For financial services platforms like Zerodha, Groww, and Angel One, the December 5 incident underscored the need for robust backup systems and alternative access channels when primary platforms fail. Zerodha’s recommendation to use WhatsApp for emergency trade execution represents one approach, though it introduces manual processes and potential delays that may not suffice during fast-moving market conditions. Banking regulators and financial technology oversight bodies may need to establish requirements for redundancy and failover capabilities to ensure retail investors maintain access to markets even during infrastructure outages.
Cloudflare’s Critical Role in Internet Infrastructure
Cloudflare provides content delivery, security, and performance optimization services for millions of websites worldwide, processing approximately 20% of all global web traffic through its distributed network of servers. The company’s services include DDoS attack protection, Web Application Firewall security, content caching and acceleration, DNS management, and application programming interface (API) gateways that enable modern web applications to function. This deep integration into core internet infrastructure means that when Cloudflare experiences problems, the impact cascades across thousands of businesses and hundreds of millions of end users simultaneously.

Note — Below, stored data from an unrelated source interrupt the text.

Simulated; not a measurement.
{"formula": "Ta2NiIr", "space_group": "P4/mmm", "property": "Mössbauer parameters", "of": {"nucleus": "193Ir"}, "method": {"name": "r²SCAN", "program": "our DFT code", "known_error": "In our tests its isomer shifts missed 7 measured ones by 0.12 mm/s on average, of a range of 2.5, but none was in an alloy."}, "notes": ["The parameters are for atoms at rest. They are calculated with harder PAW data than usual. Velocities are for the γ ray of 73 keV. The splitting has the sign of eQVzz, for the ground level's tabulated quadrupole moment Q of +751 mb (Stone, IAEA, INDC(NDS)-0833, 2021).", "The isomer shift is against Ir metal, from the density at the nucleus by a straight line that is fitted to the measured shifts of 7 sites. So few sites make the known error itself unsure, and five of them are complex ions, which we calculated in salts of our own choice. We have compared this nucleus's splitting with measurement in only one oxide, where they agreed.", "Spin–orbit coupling is left out, which can move the gradients at and beside Ta and Ir. In our tests it moved some heavy elements' by next to nothing, and Bi's in Bi₂Se₃ by over half.", "In our repeats, our DFT code's and VASP's largest splittings of this nucleus differed by over a quarter in 8 of 34 crystals."], "values": {"sites": {"Ir": {"isomer_shift_mm_per_s": 1.5}}}, "structure": {"cell": {"a": 3.935, "c": 3.866}, "sites": [["Ta", "2e", 0, 0.5, 0.5], ["Ni", "1a", 0, 0, 0], ["Ir", "1c", 0.5, 0.5, 0]], "relaxed_in": "r²SCAN", "starting_structure": "a calculated one from the Alexandria database"}, "ground_state": {"method": "r²SCAN", "program": "our DFT code", "energy_above_hull_meV_per_atom": 104, "magnetic_order": "none"}, "notes_on_the_results": {"notes": ["By Löwdin's projections, Ir's d orbitals hold 7.93 electrons, and dxy + dx²−y² − (dxz + dyz)/2 − dz² is +0.02, with z along the axis of Vzz. These counts move charge from anions to cations, so they compare only between sites with like neighbours, and to about 0.03 electron. A positive imbalance makes Vzz more positive, but uneven p orbitals, which aren't counted, often outweigh it."]}, "run_times": {"this_property": ["Our DFT code, r²SCAN single point with electric field gradients (4 atoms, 16,000 k-points, 800 eV cutoff): 1.8 min on 16 vCPUs (Intel Xeon).", "Our DFT code, r²SCAN single point with electric field gradients (4 atoms, 6,300 k-points, 800 eV cutoff): 2.9 min on 4 vCPUs (Intel Xeon).", "Our DFT code, r²SCAN single point (4 atoms, 3,528 k-points): 41 s on 4 vCPUs (Intel Xeon).", "Together these used 42 vCPU-minutes."]}}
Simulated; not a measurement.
{"formula": "RbLiO", "space_group": "Pnma", "property": "quasiparticle band gap", "method": {"name": "G₀W₀ from r²SCAN, without phonons or spin–orbit coupling, but for the values that name the coupling", "program": "dft", "known_error": "In our tests on 25 oxides such as SnO₂, CaO and LaAlO₃, G₀W₀ from r²SCAN missed 12 measured band gaps by 0.4 eV on average, either way, and lay 0.3 above 13 edges of absorption."}, "notes": ["For the gap with spin–orbit coupling, each band edge is moved as the coupling moves it in r²SCAN.", "Excitons absorb light below this gap: by some tens of meV in a covalent semiconductor, by up to several tenths of an eV in an oxide, and by 1 to 4 eV where molecular ions or separate groups, such as NO₂⁻ or VO₄³⁻, hold them.", "The DFT code gives the quasiparticle levels, and our own scripts extrapolate them in plane waves and k-points and interpolate them onto a denser mesh of k-points.", "Coordinates of k are in the reciprocal axes of the conventional cell."], "caution": "Some of these results are doubtful; see the notes after them.", "values": {"band_gap_eV": 4.83, "gap_type": "indirect, but nearly direct", "valence_top_at": "zone-boundary point k = (0, 0, 0.5)", "conduction_bottom_at": "Γ", "least_direct_gap_eV": 4.87, "least_direct_gap_at": "Γ", "numerical_error_eV": 0.1, "quasiparticle_weight_at_valence_top": 0.75, "quasiparticle_weight_at_conduction_bottom": 0.85, "gap_between_the_same_states_in_r²SCAN_eV": 3.01, "gap_between_the_same_states_with_bare_exchange_eV": 11.6, "band_gap_with_spin_orbit_eV": 4.83, "least_direct_gap_with_spin_orbit_eV": 4.86}, "structure": {"cell": {"a": 6.525, "b": 3.494, "c": 8.88}, "sites": [["Rb", "4c", 0.0027, 0.25, 0.1789], ["Li", "4c", 0.3977, 0.25, 0.0023], ["O", "4c", 0.187, 0.25, 0.5478]], "relaxed_in": "r²SCAN", "starting_structure": "a measured one from the Crystallography Open Database"}, "ground_state": {"method": "r²SCAN", "program": "dft", "energy_above_hull_meV_per_atom": 0, "band_gap_eV": 3.0, "magnetic_order": "none"}, "notes_on_the_results": {"notes": ["Other k-points, in another valley or along a flat band, lie so near an edge in energy that whether the gap is direct is too close to tell. Taken at face value, the valence band is about as high at a point near k = (0.3, 0, 0) as at the zone-boundary point k = (0, 0, 0.5).", "On 30 k-points, with the screening and the empty bands cut off at 100 eV, G₀W₀'s gap is an unconverged 4.23 eV. Extrapolating the mesh, from 16 and 30 points, changes that by −0.01 eV. Extrapolating the basis, by runs with harder PAW files and cutoffs of up to 260 eV on a coarser mesh, and by a remainder that is fitted to higher cutoffs in small cells, changes it by +0.61 eV. An edge lies between the mesh's points, where the correction is interpolated. The numerical error is about ±0.10 eV, mostly from the basis.", "Spin–orbit coupling changes r²SCAN's gap by under 0.02 eV."]}, "run_times": {"this_property": ["G₀W₀@r²SCAN quasiparticle energies with their ground state, 5 runs (12 atoms): from 22 s (6 k-points, 496 bands, 100 eV screening cutoff) to 98 s (6 k-points, 1,010 bands, 165 eV screening cutoff) on 4 vCPUs (Intel Xeon), summing to 4.5 min.", "G₀W₀@r²SCAN quasiparticle energies with their ground state (12 atoms, 6 k-points, 1,963 bands, 260 eV screening cutoff): 29 s on 16 vCPUs (AMD EPYC).", "r²SCAN single point with band energies, 2 runs (12 atoms, 48 k-points): 11 s (bands at 2 k-points) and 12 s (bands at 13 k-points) on 4 vCPUs (Intel Xeon).", "r²SCAN+SOC single point with band energies (12 atoms, 48 k-points, with a search for the band edges over many further k-points): 7 s on 16 vCPUs (Intel Xeon).", "Together these used 29 vCPU-minutes."]}}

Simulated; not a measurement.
{"formula": "Cu7Ag2", "space_group": "I4/mmm", "property": "electric field gradients and quadrupole couplings", "method": {"name": "r²SCAN", "program": "dft", "known_error": "In our tests on 74 crystals, 83 quadrupole couplings of various elements lay typically 10% from the measured ones, and within 25% four times in five, though small ones can be far off."}, "caution": "Some of these results are doubtful; see the notes after them.", "structure": {"cell": {"a": 2.766, "c": 30.073}, "sites": [["Cu", "2a", 0, 0, 0], ["Cu", "4e", 0, 0, 0.1005], ["Cu", "4e", 0, 0, 0.3491], ["Cu", "4e", 0, 0, 0.4497], ["Ag", "4e", 0, 0, 0.2134]], "relaxed_in": "r²SCAN", "starting_structure": "a calculated one from the Open Quantum Materials Database"}, "values": {"sites": null}, "ground_state": {"method": "r²SCAN", "program": "dft", "energy_above_hull_meV_per_atom": 55, "magnetic_order": "none"}, "notes_on_the_results": {"notes": ["The gradients are for atoms at rest. Vzz is the tensor's principal value of largest size, in 10²¹ V/m², and η its asymmetry. C_Q is the size of eQVzz/h, for ⁶³Cu, which has spin 3/2 and Q = −220 mb (Stone, IAEA, INDC(NDS)-0833, 2021). A site's number counts its element's sites in the structure's order. None is given as a value, since a gradient at Cu didn't settle.", "At Cu1, Vzz = +0.045 along c and η = 0, so ⁶³Cu has C_Q = 0.240 MHz and its NQR line at 0.120 MHz.", "At Cu2, Vzz = +0.25 along c and η = 0, so ⁶³Cu has C_Q = 1.35 MHz and its NQR line at 0.677 MHz. A coarser mesh of k-points changes it by 9%.", "The gradient at Cu3 didn't settle, since its Vzz of about −0.12 changes by 0.10 on a coarser mesh of k-points.", "The gradient at Cu4 didn't settle, since its Vzz of about +0.04 changes by 0.06 on a coarser mesh of k-points.", "By Löwdin's projections, Cu1's d orbitals hold 9.81 electrons, and dxy + dx²−y² − (dxz + dyz)/2 − dz² is 0.00, with z along the axis of Vzz; Cu2's d orbitals hold 9.81 electrons, and dxy + dx²−y² − (dxz + dyz)/2 − dz² is 0.00, with z along the axis of Vzz. These counts move charge from anions to cations, so they compare only between sites with like neighbours, and to about 0.03 electron. A positive imbalance makes Vzz more positive, but uneven p orbitals, which aren't counted, often outweigh it.", "Vzz at other sites: Ag +0.42.", "At another element's site that isn't called unsure, a coarser mesh of k-points may change the gradient by up to a quarter, or by 0.04 × 10²¹ V/m² where it is small."]}, "run_times": {"this_property": ["r²SCAN single point with electric field gradients, 2 runs (9 atoms): 19 s (2,048 k-points) and 36 s (3,872 k-points) on 16 vCPUs (AMD EPYC).", "r²SCAN single point (9 atoms, 784 k-points): 42 s on 4 vCPUs (AMD EPYC).", "Together these used 17 vCPU-minutes."]}}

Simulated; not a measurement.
{"formula": "C6H12Li2O12S2", "space_group": "P-1", "property": "band gap", "method": {"name": "HSE06, without phonons or spin–orbit coupling, but for the values that name the coupling", "program": "dft"}, "notes": ["Coordinates of k are in the reciprocal axes of the conventional cell."], "values": {"band_gap_eV": 4.3, "gap_type": "indirect", "valence_top_at": "zone-boundary point k = (0.5, 0.5, 0)", "conduction_bottom_at": "zone-boundary point k = (0, 0.5, 0)", "least_direct_gap_eV": 4.37, "least_direct_gap_at": "zone-boundary point k = (0, 0.5, 0.5)", "band_gap_with_spin_orbit_eV": 4.3}, "structure": {"cell": {"a": 6.196, "b": 7.092, "c": 8.088, "alpha": 72.7, "beta": 69.34, "gamma": 66.55}, "sites": [["Li", "2i", 0.1975, 0.318, 0.0997], ["H", "2i", 0.0928, 0.0071, 0.3101], ["H", "2i", 0.1787, 0.0953, 0.4203], ["H", "2i", 0.2849, 0.6739, 0.8733], ["H", "2i", 0.3489, 0.6967, 0.0837], ["H", "2i", 0.3609, 0.9042, 0.9478], ["H", "2i", 0.4679, 0.2195, 0.3959], ["C", "2i", 0.3409, 0.3938, 0.6075], ["C", "2i", 0.3581, 0.5504, 0.6691], ["C", "2i", 0.4816, 0.3425, 0.4407], ["O", "2i", 0.1084, 0.5684, 0.2243], ["O", "2i", 0.1454, 0.1112, 0.6552], ["O", "2i", 0.2026, 0.0796, 0.2992], ["O", "2i", 0.1996, 0.1686, 0.9173], ["O", "2i", 0.2183, 0.5919, 0.8348], ["O", "2i", 0.4336, 0.751, 0.9633], ["S", "2i", 0.1301, 0.2664, 0.7476]], "relaxed_in": "r²SCAN+rVV10", "starting_structure": "a measured one from the Crystallography Open Database"}, "ground_state": {"method": "r²SCAN+rVV10", "program": "dft", "energy_above_hull_meV_per_atom": 104, "band_gap_eV": 3.47, "magnetic_order": "none"}, "notes_on_the_results": {"notes": ["Spin–orbit coupling doesn't change the gap in r²SCAN on this structure, and so is taken not to change HSE06's.", "The remaining notes are on the crystal's structure and ground state.", "Its volume ends 6% smaller than in the measured structure from which it began. The calculation leaves out thermal and zero-point expansion."], "on_the_method": {"known_error": "In our tests on crystals other than halides to which it gave 4 to 6 eV, HSE06 missed 14 measured band gaps by 0.4 eV on average, nearly always too narrow, and 28 edges of absorption by as much, either way."}}, "run_times": {"this_property": ["HSE06 single point with band energies (34 atoms, 18 k-points, bands at 7 k-points): 21 s on 16 vCPUs (AMD EPYC).", "r²SCAN single point, 2 runs (34 atoms): 7 s (48 k-points) and 11 s (120 k-points) on 16 vCPUs (AMD EPYC).", "r²SCAN single point with band energies, 2 runs (34 atoms, 48 k-points): 12 s (bands at 67 k-points) and 17 s (bands at 155 k-points) on 16 vCPUs (AMD EPYC).", "r²SCAN+SOC single point with band energies (34 atoms, 48 k-points, with a search for the band edges over many further k-points): 21 s on 16 vCPUs (AMD EPYC).", "Together these used 24 vCPU-minutes.", "Of these, the runs added for a study of the band edges with spin–orbit coupling (methods run: r²SCAN, r²SCAN+SOC) used 18 vCPU-minutes.", "A calculation may also rest on runs that weren't added for it."]}}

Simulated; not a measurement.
{"formula": "BaCd2P2", "space_group": "P-3m1", "property": "electric field gradients and quadrupole couplings", "method": {"name": "r²SCAN+rVV10", "program": "dft", "known_error": "In our tests on 74 crystals, 83 quadrupole couplings of various elements lay typically 10% from the measured ones, and within 25% four times in five, though small ones can be far off."}, "notes": ["The gradients are for atoms at rest. Vzz is the tensor's principal value of largest size. A coupling is the size of eQVzz/h, for the isotope's tabulated quadrupole moment Q (Stone, IAEA, INDC(NDS)-0833, 2021).", "The remaining notes are on the crystal's structure and ground state.", "The gap in r²SCAN+rVV10 is typically 20 to 30% too narrow, by our tests."], "values": {"sites": {"Ba": {"Vzz_1e21_V_per_m2": -2.24, "asymmetry": 0.0, "Vzz_axis": "along c", "isotope": "137Ba", "quadrupole_coupling_size_MHz": 12.8, "highest_NQR_line_MHz": 6.39}, "Cd": {"Vzz_1e21_V_per_m2": 2.64, "asymmetry": 0.0}, "P": {"Vzz_1e21_V_per_m2": -1.01, "asymmetry": 0.0}}}, "structure": {"cell": {"a": 4.401, "c": 7.554}, "sites": [["Ba", "1a", 0, 0, 0], ["Cd", "2d", "1/3", "2/3", 0.3696], ["P", "2d", "1/3", "2/3", 0.7335]], "relaxed_in": "r²SCAN+rVV10", "starting_structure": "a calculated one from the Materials Project"}, "ground_state": {"method": "r²SCAN+rVV10", "program": "dft", "energy_above_hull_meV_per_atom": 0, "magnetic_order": "none"}, "run_times": {"this_property": ["r²SCAN+rVV10 single point with electric field gradients (5 atoms, 375 k-points): 7 s on 4 vCPUs (AMD EPYC)."]}}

While Cloudflare has apologized for both recent incidents and committed to improving its change management and quality assurance processes, the December 5 outage demonstrates that even mature, well-resourced technology companies can experience operational failures when making configuration changes to complex distributed systems. As businesses and consumers become increasingly dependent on cloud infrastructure and centralized service providers, building resilience through diversification, redundancy, and robust backup systems becomes not just a technical concern but a critical business continuity requirement.